The basic principle governing reinforcement is this:

To first order, an E/G beam supported at the ends without reinforcement has to be at least twice as heavy and likely twice as deep as a reinforced one because all of the material below the neutral axis contributes virtually no strength since E/G has a negligible tensile strength. See my ascii art a few posts back for the meaning of neutral axis. If the doubled mass(weight) is an asset in your application rather than a liability then reinforcement may not be necessary.

Harlow's commerical machine at http://www.cncbridges.com has rebar however:
http://www.cnczone.com/forums/showpo...9&postcount=51

This is not to say all machines need rebar but Harlow is selling a lightweight mini-mill and it's certainly the way to make it easily in the size it is.

See also
http://www.cnczone.com/forums/showpo...59&postcount=9 for a bit more info.

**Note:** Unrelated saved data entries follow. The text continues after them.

First-principles data

According to DFT-r2SCAN, Co replacing Si at the (110) twin boundary in NiSi with the MnP structure (Si-site substitution, d = 1.9 Å from the GB plane, GB area per solute 0.68 nm²) (remark: not checked against measurements) has an E_seg relative to a substitutional site in bulk NiSi (negative if bound) of -0.24 eV.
First-principles data

Q: What does DFT (r2SCAN) give for tetragonal LaMg₈Cu₄ [No. 139]?
A: The absolute value of eQV_zz/h at the copper nucleus is 12.2 MHz and the max. NQR freq. (Cu) is 6.38 MHz.

Task: estimate the DFT (r2SCAN) result for rhombohedral Ca₃Ni₆Pd₂Pt [No. 166].
Answer: absolute value of eQV_zz/h at the palladium nucleus 71.0 MHz and max. NQR freq. (Pd) 21.3 MHz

Calculated properties

Ga2Rh2ZrHfMg2 in P-4m2, P-4m2 ordering, 33% unlike pairs by HSE06 hybrid DFT (remark: doubtful: it includes the strain energy of another functional's geometry) → energy relative to the P-4m2 ordering with 100% unlike pairs 9.428 meV per atom
Al2CuIr2MnZr2 in P-4m2, P-4m2 ordering, 67% unlike pairs by PET-OMat-S (machine-learned potential) → energy relative to the P-4m2 ordering with 100% unlike pairs 43.18 meV per atom
Al2CuCoRu2Ti2 in P-4m2, P-4m2 ordering, 33% unlike pairs by DFT (PBEsol) (remark: doubtful) → energy relative to the P-4m2 ordering with 100% unlike pairs -34.25 meV per atom
Al2CuCo2IrMn2 in Fmm2 by r2SCAN meta-GGA (remark: doubtful: it includes the strain energy of another functional's geometry) → energy relative to the P-4m2 ordering with 100% unlike pairs -13.84 meV per atom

Calculated properties

* CSi (F-43m, cubic), 1/2[1-10](111) slip, slip between the widely spaced atomic planes (shuffle): r²SCAN Burgers vector magnitude of the slip 3.080 Å
* hydrogen-passivated (2×1) reconstruction of the silicon (001) surface, outside the reaction site, reaction SiH2Cl2(g) → SiHCl2* + H* (dissociative adsorption) at the two atoms of one dimer (bare Ge and bare Ge), A = 2.36 nm² per surface cell: ωB97M-V//r2SCAN+rVV10 (remark: not checked against measurements) adsorption energy prior to reaction, negative for binding -0.55 eV, E(product) − E(separated reactants) -2.05 eV
* [Al(N(CH3)2)3Cl] adsorbed on the IrAl(110) slab with both Al and Ir in its terminating layer: optB88-vdW//rev-vdW-DF2 (remark: the same calculation in rev-vdW-DF2 missed its lab check) formation energy with Al(s), CH4(g), NH3(g), HCl(g) and H2(g) as reference species 0.54 eV
* isolated neutral He–I diatomic system, pair energy minus the sum of the isolated-atom energies, lowest state found: scalar-relativistic r2SCAN (remark: not checked against measurements) V(r = 2.4 Å) 0.241 eV, V(r = 2.6 Å) 0.119 eV, V(r = 2.8 Å) 0.057 eV, V(r = 3 Å) 0.026 eV
* Si vacancy near the SiO2/Si(001) interface (model 3), 4.8 Å into Si from interface 2, 4-fold Si-coordinated site: HSE06 (remark: one site in one model; a nearby site is lower; a lower state of another sort isn't counted; not converged with the cell's size; this method missed its lab check) U_eff = E(q+1) + E(q−1) − 2E(q) at q = +1 0.22 eV
* β-Si3N4(0001) with NH2 and NH coverages of 6.0 and 6.0 nm⁻², band of the wag of NH2 bonded to two Si (mixed with the twist of NH2 bonded to two Si; one mode per cell) at the reacting site after the step N-H* + MoCl5 → N-MoCl4* + HCl, in-plane cell area of 1.5 nm²: r2SCAN+rVV10 (remark: such values missed their lab check in r2SCAN+rVV10; the product may have lower forms) harm. freq. 1251 cm-1, ω_harm (D in place of H) 959 cm-1
* low-density amorphous structure of InGaZnO4 at 4.75 grams per cubic centimetre, O atom (neighbours Zn at 1.95 Å (which has 4 O), Zn at 2.00 Å (4 O), Zn at 2.05 Å (4 O), In at 2.06 Å (6 O)), melt-quench model no. 3, without defects, 1 eV smearing, energy calibration from the experimental ZnO peak position: r2SCAN with a full core hole (remark: not checked against measurements; a learned potential made the glass) oxygen K-edge photoabsorption cross section at peak 1 of 5 0.92 Mb, maximum cross-section σ_max of O K-edge absorption peak 2 of 5 0.93 Mb, O K-edge absorption cross section at the 3rd of 5 peaks 0.69 Mb, absolute height of the 4th of 5 oxygen K-edge XAS peaks 0.48 Mb, absolute height of the 5th of 5 oxygen K-edge XAS peaks 0.39 Mb
* the gas-phase dissociative ionization e⁻ + Al(SH)3 → Al(SH)2⁺ + SH + 2 e⁻: r2SCAN-D4//ωB97X-D3(BJ) (remark: not checked against measurements) 0 K thermochemical limit for the reaction 11.10 eV
* 3-hexyne adsorbed on amorphous SiO2 with 2.1 OSiMe3 and 2.1 OH per nm², adsorbed without dissociation, 0.69/nm²: RPBE-D3//r2SCAN+rVV10 (remark: not checked against measurements; distant slab atoms move, so it may depend on the cell's size; one small patch, and a learned potential made the glass; the surface is metastable, as it has a lower form; at best metastable, as a reacted form is lower in r2SCAN+rVV10) electronic adsorption energy ΔE_ads, exothermic negative -0.58 eV
* the gas-phase reaction B(nBu)Cl2 → BHCl2 + C4H8, C4H8: 1-butene: transition-state theory on PBE0-D3(BJ) (remark: not checked against measurements) log10 k∞ (s⁻¹) at 200 °C -4.0, log10 k∞ (s⁻¹) at 300 °C -1.0, log10 k∞ (s⁻¹) at 400 °C 1.1
* amorphous Si36O75H6 cell representing SiO2 with one OH per six silicon atoms, reaction Si-OH + HCl → Si-Cl + H2O of one molecule with one Si-OH bond, scission of one typical 1.62 Å bond, first shell of attacked Si: 4 O, of departing O: 1 H + 1 Si, O-centered angle involving this bond 115°: transition-state theory on r2SCAN+rVV10 (remark: not checked against measurements; the glass is a bond-switching model; rough, as the saddle's unstable mode wasn't resolved; leaves out any barrier to the bond's final parting; no tunnelling or back reaction) log10(A/s⁻¹) at 25 °C (ZPE term included in A) 11.1, log10 rate coefficient (s⁻¹, molecule already at the bond, 400 °C) 3.1, reaction rate per bond at 400 °C in equilibrium with a gas reservoir at 1 bar (log10 of the value in s⁻¹) -3.5, log10(A/s⁻¹) at 400 °C (ZPE term included in A) 11.5, log10 rate coefficient (s⁻¹, molecule already at the bond, 900 °C) 6.7, reaction rate per bond at 900 °C in equilibrium with a gas reservoir at 1 bar (log10 of the value in s⁻¹) 0.1
* e + SiCl2(C2H4) → C2H4 + SiCl2+ + 2e (dissociative ionization, gas phase): r2SCAN-D4//ωB97X-D3(BJ) (remark: not checked against measurements) 0 K thermochemical limit for the reaction 10.50 eV
* 5-layer stack of WS2 in AbA CaC AbA BcB CbC stacking, stacking listed bottom to top, anions in uppercase: HSE06 on r2SCAN+rVV10 geometries (remark: not checked against measurements) E_VBM(Γ) − E_vac (top side) -5.564 eV, VBM weight on layer 1 from the bottom 3 %, VBM weight on layer 2 from the bottom 16 %, VBM weight on layer 3 from the bottom 36 %, VBM weight on layer 4 from the bottom 36 %, VBM weight on layer 5 from the bottom 10 %
* TiO2 (rutile), (101) film at -0.5% biaxial strain, space group P21/c, the ideal rutile cell's axes: PBEsol on r2SCAN+rVV10 geometries (remark: this method missed its lab check) ε∞,aa 7.44, ε∞ (E ∥ b) 7.43, ε∞ along c 8.82
* the reaction SiI3N(C(CH3)(NCH3))(CH3)* → SiI2N(C(CH3)(NCH3))(CH3)* + I* on Ru/Si-terminated CsCl-type RuSi(110): rev-vdW-DF2 transition-state Si–I bond length for the bond being broken 2.73 Å, abs(ν_imag) at the TS, rigid slab 26 cm-1, net Bader charge of the adsorbate at the transition state -0.14 e, ZPE correction to the forward barrier -0.03 eV
* the gas-phase dissociation SnH3(tBu) → SnH2(tBu) + H: CCSD(T)//ωB97X-D3(BJ) (remark: not checked against measurements) dissociation energy at 0 K 3.21 eV
* wurtzite GaN with Gd on 33.3% of the cation sites, (0001) film at -3% biaxial strain, one quasi-random Ga32Gd16N48 cell: PBEsol (remark: the same calculation in r2SCAN+rVV10 missed its lab check) optical dielectric constant normal to the c-axis 6.82, ε∞,∥ 6.92
* zinc-blende SiC (3C, F-43m) containing 7.6×10²⁰ In atoms/cm³ in place of 1.56% of the Si atoms, without spin-orbit coupling, periodic arrangement of neutral dopant atoms, undoped bulk r2SCAN cell dimensions: r²SCAN (remark: not checked against measurements; its carriers are neither clearly free nor bound; the valence band edge is ill-defined) computed mean height above the valence band edge of the minority-spin impurity band in the forbidden gap 0.15 eV, computed lower edge of the spin-down (minority) in-gap impurity band relative to EV 0.03 eV, computed minority-spin in-gap impurity band maximum above the valence band edge 0.25 eV, occupied fraction of the minority-spin impurity band in the gap 54 %, degree of localisation on In of the minority-spin impurity band in the gap 12 %, total projected weight on In's neighbors of the in-gap impurity states in the minority spin channel 28 %
* Mg/Hf co-doped rocksalt GaN with 12.5% Mg and 12.5% Hf on the cation sites, no applied stress, one SQS realization with cell contents Ga36Mg6Hf6N48: r2SCAN+rVV10 (remark: not checked against measurements) unit-cell parameter a 4.280 Å
* transition state for gas-phase ligand exchange between SiH(CH3)3 and AlH3 to give SiH2(CH3)2 and AlH2(CH3), along the singlet reaction coordinate: ωB97X-D3(BJ) interatomic distance R(Al-C) of the incipient bond 2.05 Å, Mayer bond order of the forming Al-C bond 0.69
* an isolated pair of neutral W and Pt atoms, lowest electronic state found, classical scattering by the repulsive part of the potential, by centre-of-mass energy: scalar-relativistic r2SCAN (remark: not checked against measurements) momentum-transport cross section for collisions at 100 eV 5.25 Å², momentum-transport cross section for collisions at 300 eV 3.60 Å², momentum-transport cross section for collisions at 1000 eV 2.19 Å², momentum-transport cross section for collisions at 3000 eV 1.30 Å²
* B4V3 (Immm, orthorhombic), r²SCAN geometry, a < b < c setting: LAK + Boltzmann transport with a constant mean free path (remark: not checked against measurements) relative resistivity change in a transverse magnetic field (orbital effect, averaged over three axes, B times mean free path of 100 T nm) 1.3 %, relative resistivity change in a transverse magnetic field (orbital effect, averaged over three axes, B times mean free path of 1000 T nm) 35 %, orbital LMR at B × MFP = 100 T nm (mean of three axes) 0.76 %, orbital LMR at B × MFP = 1000 T nm (mean of three axes) 17 %
* gas-phase dissociation MoCl3(OMe)⁺ → MoCl2(OMe) + Cl⁺: ωB97M-V//ωB97X-D3(BJ) (remark: not checked against measurements) ΔE_diss(0 K) 8.10 eV
* polar o-HfO2 with 6.25% of the cations replaced by La and 1.56% of the O sites left vacant as compensation, ε_biax = -1%, (001) film, one Hf30La2O63 SQS, monodomain, axes: 1 long, 3 along P (P = 0 in fluorite): PBEsol (remark: not checked against measurements) C44 87 GPa, C55 85 GPa, C66 121 GPa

Generally, the heavier a gantry, the harder it will be for the machine to change direction. The lighter the gantry, the more it will vibrate. There is likely a happy medium somewhere. Likewise, there are some designs that will deflect more than others depending on how the materials are used.

As for the thermal issues, the E/G has a higher coefficient of expansion than reinforcing steel. In an extremely thin member, or one that is not symmetrically reinforced on the top and bottom, the reinforcement will tend to bow the member concave down. This effect will constrain how thin composite members can be made.

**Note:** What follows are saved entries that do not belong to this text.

Calculated properties

Formula & Symmetry & System & Theory & Remark & Result \\
\hline
a-SiO2 slab with 4.1 surface OH per nm² & - & reaction O-[C3H9Si]* + Hf(NEtMe)4 → O-Hf(NEtMe)3* + [C3H9Si]NEtMe (Hf(NEtMe)4 = tetrakis(ethylmethylamido)hafnium) at a full inhibitor layer of (dimethylamino)trimethylsilane (bound by SiMe3(NMe2) + H* → SiC3H9* + C2H7N; 2.8 per nm²), less one molecule per cell,, surface cell area 1.45 nm², p = 10 Pa & transition-state theory on ωB97M-V//r2SCAN+rVV10 & not checked against measurements; one patch of a glass that a learned potential made; other bonds change too; the slab has a lower form; with estimated vibrations & log10 of net reaction events per site per second at 150 °C, disregarding competing reactions -22.5; log10 of net reaction events per site per second at 250 °C, disregarding competing reactions -19.7; log10 of net reaction events per site per second at 350 °C, disregarding competing reactions -17.8 \\
zinc-blende GaSb & F-43m & In on Ga's site, neutral & HSE06 (partly with r2SCAN force constants) + T-matrix & not checked against measurements & resonance frequency for phonon scattering 1.4 THz \\
aqueous [CrF5(H2O)]²⁻ ion & - & octahedral, spin multiplicity 4 & B3LYP-D4/C-PCM with no outer waters & - & shortest bond distance d(Cr–F) 1.896 Å; maximum Cr–F bond length 1.926 Å; r(Cr–O_water) 2.136 Å \\
otherwise H-terminated 1 ML Ge on Si(001)-(2×1) & - & reaction B2H6(g) → BH3* + BH3(g) (dissociative adsorption) at the two atoms of one dimer (bare Ge and bare Ge), in-plane supercell area 2.36 nm² & r2SCAN+rVV10 & the saddle covers only part of the step & transition-state interatomic distance of the B–Ge bond made in the reaction 2.53 Å; transition-state interatomic distance of the B–B bond broken in the reaction 1.88 Å; transition-state interatomic distance of the B–H bond broken in the reaction, smaller of two values 1.34 Å; TS bond length of the longer of the two B–H bonds that are cleaved 1.76 Å; lower limit of the transition-state imaginary frequency 342 cm^-1 \\
zinc-blende InP & F-43m & Te on P's site, charge +1, no free-carrier scattering, 1e20 defects/cm³, 300 K, relaxation-time approximation & PBEsol (partly with r2SCAN force constants) + T-matrix and Boltzmann transport & the same calculation in r2SCAN missed its lab check on dopants that give free carriers; the defect's scattering is probably a little low & phonon frequency at 50% thermal conductivity accumulation 1.1 THz; Λph at 50% cumulative κph 220 nm \\
cubic indium(III) oxide & - & lithium interstitial migration, path: the lowest for long-range travel, charge +1 & DFT-HSE06 & not checked against measurements & lowest eigenvalue of the saddle-point elastic dipole tensor relative to the orientation-averaged ground state (positive for lattice expansion) -5.0 eV; middle principal value of the elastic dipole difference between the transition state and the orientational average of the ground state, positive for expansion 0.6 eV; largest principal value of the saddle-point elastic dipole tensor relative to the orientationally averaged ground-state dipole tensor (positive for lattice expansion) 1.8 eV \\
ligand-exchange pathway from NbCl5 + SiH2Cl2 to NbHCl4 + SiHCl3 in the gas phase & - & - & ωB97M-V//ωB97X-D3(BJ) & not checked against measurements & enthalpy of activation at 298 K (singlet pathway, from separated reactants) 61.8 kJ mol⁻¹ \\
InGaZnO4 (amorphous) & - & O atom (bonded to 1 In, 1 Ga and 2 Zn; 2.64 Å from the defect) at interstitial H (charge -1; as a hydroxyl; nearest metals Ga at 2.3 Å, Ga at 2.4 Å, Zn at 2.4 Å, In at 2.6 Å and Zn at 2.7 Å) & HSE06 on r2SCAN geometries & such values missed their lab check; a learned potential made the glass; it may ionize in a larger cell; metals trap two of the electrons, and in HSE06 such forms are almost never as stable as charge +1; includes a lasting rearrangement of the glass & ¹⁷O quadrupole coupling constant (C_Q) 3.16 MHz \\
breakdown of CH2OH already adsorbed on cobalt (0001) into CH2* and OH* & - & - & harmonic transition-state theory on RPBE//rev-vdW-DF2 & - & log10 of the forward rate constant in s⁻¹ at 200 °C 7.7; log10 of the forward rate constant in s⁻¹ at 300 °C 8.7; log10 of the forward rate constant in s⁻¹ at 400 °C 9.4; log10 kb (s⁻¹ per site, unit coverages) at 300 °C 1.6 \\
hydroxylated monoclinic HfO2(001) slab carrying 7.6 bridging OH groups per square nanometer & - & band of the O-H stretch of hydrogen-bonded OH bonded to two Hf (the lower in wavenumber of 2 such; one mode per cell) at the reacting site after the step O-H* + HfCl4 → O-HfCl3* + HCl, 1.1 nm² per periodic cell & r2SCAN+rVV10 & not checked against measurements; the product may have lower forms & infrared band strength per cell for out-of-plane polarisation 2.4 km/mol \\
gaseous IrF3Cl & - & name: chlorotrifluoroiridium & CCSD(T)//ωB97X-D3(BJ) & not checked against measurements & vertical IP 11.91 eV; vertical first electron affinity 4.20 eV; EA (adiabatic) 4.45 eV; negative-ion vertical detachment energy 4.68 eV \\
bimolecular gas-phase O-transfer step from MoO2F2 + CO to MoOF2 + CO2 & - & - & ωB97X-D3(BJ) & - & Mo–O bond distance (reacting bond, first reactant) 1.66 Å; Mayer bond order of the first reactant's reacting molybdenum–oxygen bond 1.96; Hirshfeld partial charge on the Mo atom of the first reactant 1.10 e \\
a-Si3N4 slab terminated by NH2 (4.3 nm⁻²) and NH (4.3 nm⁻²) & - & reaction [C4H8O]* + Mo(PhEt)2 → [C4H8O]Mo(PhEt)* + PhEt (Mo(PhEt)2 = bis(ethylbenzene)molybdenum) at a full inhibitor layer of butanal (bound by butanal → C4H8O*; 0.9 per nm²), surface cell area 1.16 nm², p = 10 Pa & transition-state theory on HSE06-D3(BJ)//r2SCAN+rVV10 & not checked against measurements; crowded by its periodic images; from a constrained structure, not a true saddle; its edge-sharing tetrahedra may be unusually reactive; one patch of a glass that a learned potential made; the slab has a lower form; with estimated vibrations & log10 of the surface reaction rate constant relative to the adsorbed state, k in s⁻¹, T = 250 °C -11.7 \\
thermal atomic layer deposition of Rh on Rh(111) using [RhCl(CO)2]2, O2 and H2, pulsed in that order & - & doses: 10 Pa for 2 s then 100 Pa for 10 s then 100 Pa for 10 s, with 5 s purges & a mean-field microkinetic model on RPBE//rev-vdW-DF2 (worse than guessing on published processes) & this model missed its lab check; the model has no sink for the precursor's carbon, so any that stays limits growth; unlimited, CVD-like growth from an endless supply of gas; the outcome rests on a by-product's vapour pressure, which is very unsure & net Rh loading per cycle at T = 400 °C 2700 atoms/nm² \\
interstitial O in amorphous In-Ga-Zn oxide (In:Ga:Zn = 4:1:1) & - & at a site where it rests at charge 0 as a peroxide ion, with O bonded to In at 2.16 Å, In at 2.18 Å, and O bonded to Zn at 2.07 Å, In at 2.32 Å, In at 2.40 Å & HISS & a learned potential made the glass; not checked against measurements, and a related check on crystals missed; one site in one model & (0/2−) transition level below the conduction band 1.36 eV; (0/2−) transition level above the valence band 1.90 eV \\
free-standing wurtzite (P6_3mc) GaN(10-10) slab with 6 cation layers & - & 2 by 1 cell, each surface having taken up 5 H2O for every 33 Å² & one-shot HSE06 on r2SCAN+rVV10 orbitals and geometries & not checked against measurements; some molecules are loosely bound and turn easily; sensitive to the arrangement of H & change in ionization potential relative to the bare film (from the bulk VBM, averaged over both surfaces) 0.91 eV \\
dissociation of adsorbed SiI2 into adsorbed SiI and an adsorbed I atom on Si-terminated IrSi(011) (axes b < a < c) & - & - & harmonic transition-state theory on optB88-vdW//rev-vdW-DF2 & the same calculation in rev-vdW-DF2 missed its lab check on barriers & log10 of the forward rate constant in s⁻¹ at 200 °C 9.5; log10 of the forward rate constant in s⁻¹ at 300 °C 10.1; log10 of the forward rate constant in s⁻¹ at 400 °C 10.5; log10 of the reactive uptake coefficient per gas-surface collision at T = 300 °C 0.0 \\
elementary step Ti(NH2)Br4* → TiBr4* + NH2* on TiN(100) with mixed N/Ti termination & - & - & optB88-vdW//rev-vdW-DF2 & the same calculation in rev-vdW-DF2 missed its lab check & Ea from the adsorbed reactant 1.09 eV \\
Ga-doped wurtzite Al0.75Sc0.25N with Ga on 25% of cation sites & - & relaxed lattice parameters and positions (zero stress), one Al24Sc12Ga12N48 SQS, no configurational averaging & DFT-r2SCAN & - & a 3.236 Å; lattice parameter c 5.089 Å \\
AlF3/α-AlF3(01-12) with one AlF3 unit added & - & ligand transfer F* + SiHCl(CH3)2 → Cl* + SiHF(CH3)2, which hands Cl to the added Al atom (originally bonded to 5 F), 1.92 nm² slab cell & HSE06-D3(BJ)//r2SCAN+rVV10 & not checked against measurements & reactant adsorption energy before reaction (negative means binding) -1.07 eV; ΔE (separated reactants → separated products) 0.15 eV; reaction energy before product desorption, relative to the separated reactants -0.05 eV; desorption energy of the gaseous reaction product 0.20 eV; net reaction energy including product desorption, relative to the separated reactants, for the lowest-energy surface form found -0.07 eV \\
H-covered GaN(0001), with one Mg atom in the nearest like top site that isn't bonded to the site & - & reaction H* + H* → H2(g) (recombinative desorption) at two neighbouring top atoms (Ga-H and Ga-H), θ_H = 0.75 ML, cell area 1.05 nm² & r2SCAN+rVV10 & not checked against measurements; other bonds change too; the surface rearranged as it relaxed & ΔE_rxn (separated products) 0.27 eV; reaction energy to the adsorbed products, before desorption 0.07 eV; energy cost of desorbing the gaseous product from the surface 0.21 eV \\
non-crystalline In–Ga–Zn oxide with [In]:[Ga]:[Zn] = 5:1:3 & - & Zn atom (bonded to 4 O; 3.87 Å from the defect) at an O vacancy holding one H (charge +1; as H on metal; the missing O was bonded to 2 In and 1 Zn; nearest metals In at 2.1 Å, In at 2.1 Å, Zn at 2.2 Å, In at 3.2 Å and Zn at 3.2 Å) & HSE06 on r2SCAN geometries & such values missed their lab check; a learned potential made the glass & C_Q (e²qQ/h) of ⁶⁷Zn -32.0 MHz \\
clean Mo(110) & - & C atom (bonded to 3 H and Al) of intact adsorbed AlMe2(OiPr), coverage 0.89 × 10¹⁴ cm⁻² & PBEsol ΔSCF on r2SCAN+rVV10 geometries & its lab check passed, but had no case like this; at best metastable, as a reacted form is lower & C 1s BE (vs. EF, one-point calibration to experiment) 283.54 eV \\
gaseous RuBr(CO)2 & - & name: bromodicarbonylruthenium & CCSD(T)//ωB97X-D3(BJ) & not checked against measurements & vertical IP 9.35 eV; adiabatic ionisation energy 8.65 eV; vertical first electron affinity 2.70 eV; EA (adiabatic) 2.96 eV; negative-ion vertical detachment energy 3.08 eV \\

Anybody have a good sense of the temperatures differences we might see across a baseplate or a gantry beam?

Here's a food for thought: If you use a metallic tensile reinforcement and can preferentially heat the reinforcement material by some method like induction heating by a reasonably large amount just seconds before the epoxy sets, you could prestress the member and get much greater strength with much less reinforcement and less worry about the exact Granite content. You might have to heat the material from it's current temperature by something like 100 degrees C after everything is done and right before the epoxy sets. If you use a reinforcement that exceeds the thermal expansion of E/G then this might be a bit easier (steel does not.) I don't remember the numbers but aluminum might work.
This may not by possible in the HSM environment but I may work more on the idea after I get out some info on beam bending. You could also induction heat metallic reinforcement to help cure recalcitrant epoxy.